In fact, last June, the court of Appeal in its Constitutional jurisdiction had found that Zammit’s fundamental human rights were being breached by the failure to conclude proceedings within a reasonable time.

“But despite being faced with such a judgment, which expressly declares that a person’s fundamental rights are being breached, in this case the Commissioner of Police and the Attorney General have since July 2018, done nothing.”

This continues to magnify the breach of Zammit’s rights, argue his lawyers Edward Gatt and Kris Busietta in the judicial protest filed today against the Attorney General, the Commissioner of Police and the Minister for Justice.

“With all due respect, that manner in which the Commissioner of Police and the Attorney General are completely and unabashedly ignoring what was said about them in the aforementioned judgment is truly worrying and deplorable.”

Although no court order was being disobeyed, the lawyers argued that the actions of the protested parties constituted “gross disrespect that certainly must be taken as contempt towards the spirit of the judgment given by the highest court in the land."

Maltese Criminal Law  gives the power to the Attorney General to decide when a magistrate’s court is to convert itself from one of criminal inquiry into one of criminal judicature and controversially it is only the AG who can decide to declare that the prosecution had no further evidence to produce.

“This right is leading to a great many abuses,” Zammit’s lawyers say, explaining that this power is leading to cases where different people being charged separately with the same crime were “racing” each other to see who would benefit from a plea bargain or ending up with different punishments.
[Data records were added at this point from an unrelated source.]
First-principles data

compound; symmetry; system; method; remark; result
gas-phase EI fragmentation pathway BClBr₂ + e⁻ → BBr₂ + Cl⁺ + 2e⁻; -; -; ωB97M-V//ωB97X-D3(BJ); not checked against measurements; thermodynamic energy threshold E_thr at 0 K 18.11 eV
N₂O adsorbed on the clean β-Ga₂O₃(010) surface; -; coverage 0.73 per nm², intact; rev-vdW-DF2//r2SCAN+rVV10; the surface is metastable, as it has a lower form; adsorbate binding energy E_b (more negative = stronger binding) -0.52 eV
the reaction Al(CH3)2Cl2* → Al(CH3)Cl2* + CH3* on Al/Rh-terminated RhAl(110); -; -; r2SCAN+rVV10//rev-vdW-DF2; this method puts whole depositions too far uphill; ΔE of reaction with adsorbates at infinite separation -0.65 eV
Hf; P63/mmc; basal ⟨a⟩ edge dislocation, Burgers vector 1/3⟨11-20⟩, line along ⟨1-100⟩, glide plane (0001), dipole array with cores 27 Å apart; PBEsol; not checked against measurements; "dislocation energy per unit length, including core and elastic contributions 0.873 eV/Å; prelogarithmic energy factor 0.370 eV/Å; dislocation excess volume per unit length 2.1 Å³/Å"
electron-induced ion-pair dissociation of gaseous MoO₂Cl₂(AsH₃) into AsH₃⁺ and MoO₂Cl₂⁻; -; -; ωB97M-V//ωB97X-D3(BJ); not checked against measurements; thermodynamic energy threshold E_thr at 0 K 6.96 eV
bare a-InGaZnO₄; -; etch step Br2(g) → Br (on 1 In and 1 Zn) + Br (on 1 O) (Br2 breaking its Br-Br bond), 1.16 nm² cell; r2SCAN+rVV10; one patch of a glass that a learned potential made; "zero-point correction to the activation barrier (from an intermediate) -0.01 eV; vibrational zero-point correction to the saddle-point energy relative to the infinitely separated reactants 0.02 eV; zero-point contribution to the adsorption energy of the reactant 0.02 eV; zero-point energy difference, product minus isolated reactants 0.02 eV"
a shorted capacitor of wurtzite AlN (0001) between V-ended VN(111) electrodes; -; 8 cation planes thick, rock-salt VN strained to fit the film, abrupt single-domain model; r2SCAN+rVV10; not checked against measurements; "principal strain ε_min of the electrode constrained to the film lattice (negative if compressive) -5.6 %; maximum principal strain of the electrode matched to the film (tensile positive) -5.6 %"
CH₃Cl on Mo(321); -; -; rev-vdW-DF2; this method missed its lab check on binding energies; "adsorption Gibbs free energy ΔG_ads(T, p) at T = 200 °C and p = 10 Pa, harmonic approximation 0.22 eV; adsorption Gibbs free energy ΔG_ads(T, p) at T = 300 °C and p = 10 Pa, harmonic approximation 0.44 eV; adsorption Gibbs free energy ΔG_ads(T, p) at T = 400 °C and p = 10 Pa, harmonic approximation 0.65 eV"
amorphous ternary oxide containing indium and gallium in a mole ratio of 1 to 2; -; "O atom (bonded to 2 In and 1 Ga; to 2 In and 2 Ga without the defect; 2.69 Å from the defect) at interstitial H (charge +1; as a hydroxyl; nearest metals Ga at 2.3 Å, In at 2.5 Å, Ga at 2.7 Å, Ga at 2.8 Å and In at 3.1 Å)"; LAK on r2SCAN geometries; "such values missed their lab check; a learned potential made the glass"; C_Q(¹⁷O) 4.81 MHz
polar orthorhombic HfO₂; Pca2₁; complex of an oxygen-site vacancy and titanium at the hafnium position (VO–TiHf), in its lowest form at each charge; r2SCAN; "its two charges lie on unlike sites or axes; not checked against measurements"; "ε(+2/+1) − E_v 2.78 eV; d(E_T − E_V)/dp, +2/+1 level 6 meV/GPa; pressure coefficient of the depth of the (+2/+1) charge transition level below the conduction band edge 5 meV/GPa"
a shorted capacitor of wurtzite ZnO (0001) between Ta-ended TaN(111) electrodes; -; 8 cation planes thick, rock-salt TaN strained to fit the film, single domain; LDA on r2SCAN+rVV10 geometries; "the same calculation in r2SCAN+rVV10 missed its lab check; an interface reacted; sensitive to the k-mesh; carriers spilled into the film in r2SCAN+rVV10, so barriers and fields reflect a pinned band edge, not the interface; includes any change in the interface's bonding"; Φ_n(P away from electrode) − Φ_n(P toward electrode) -0.01 eV
gas-phase dissociative ionization e⁻ + AlCl(OiPr) → Al(OiPr) + Cl⁺ + 2 e⁻; -; -; r2SCAN-D4//ωB97X-D3(BJ); not checked against measurements; thermodynamic energy threshold E_thr at 0 K 16.30 eV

The Courts of Magistrates has a large number of cases which are bogged down by the prosecution refusing to close its evidence because other accused still had pending proceedings against them. “All of these abuses are happening because of the discretion enjoyed by the Attorney General in deciding when to close the prosecution’s evidence, Zammit’s lawyers say.

“It follows, therefore, that the Minister for Justice, faced with an abusive situation and faced with a judgment in favour of the plaintiff from the Court of Appeal (Constitutional Jurisdiction) must immediately make amendments to the Criminal Code, empowering magistrates to declare prosecution evidence closed after a number of sittings where the Attorney General brings no evidence.”

Otherwise, warned the lawyers, the status quo of persons making quick agreements with the prosecutor to be eligible to testify against others, and others who, like Zammit, have a case that is uselessly prolonged and never decided, will persist.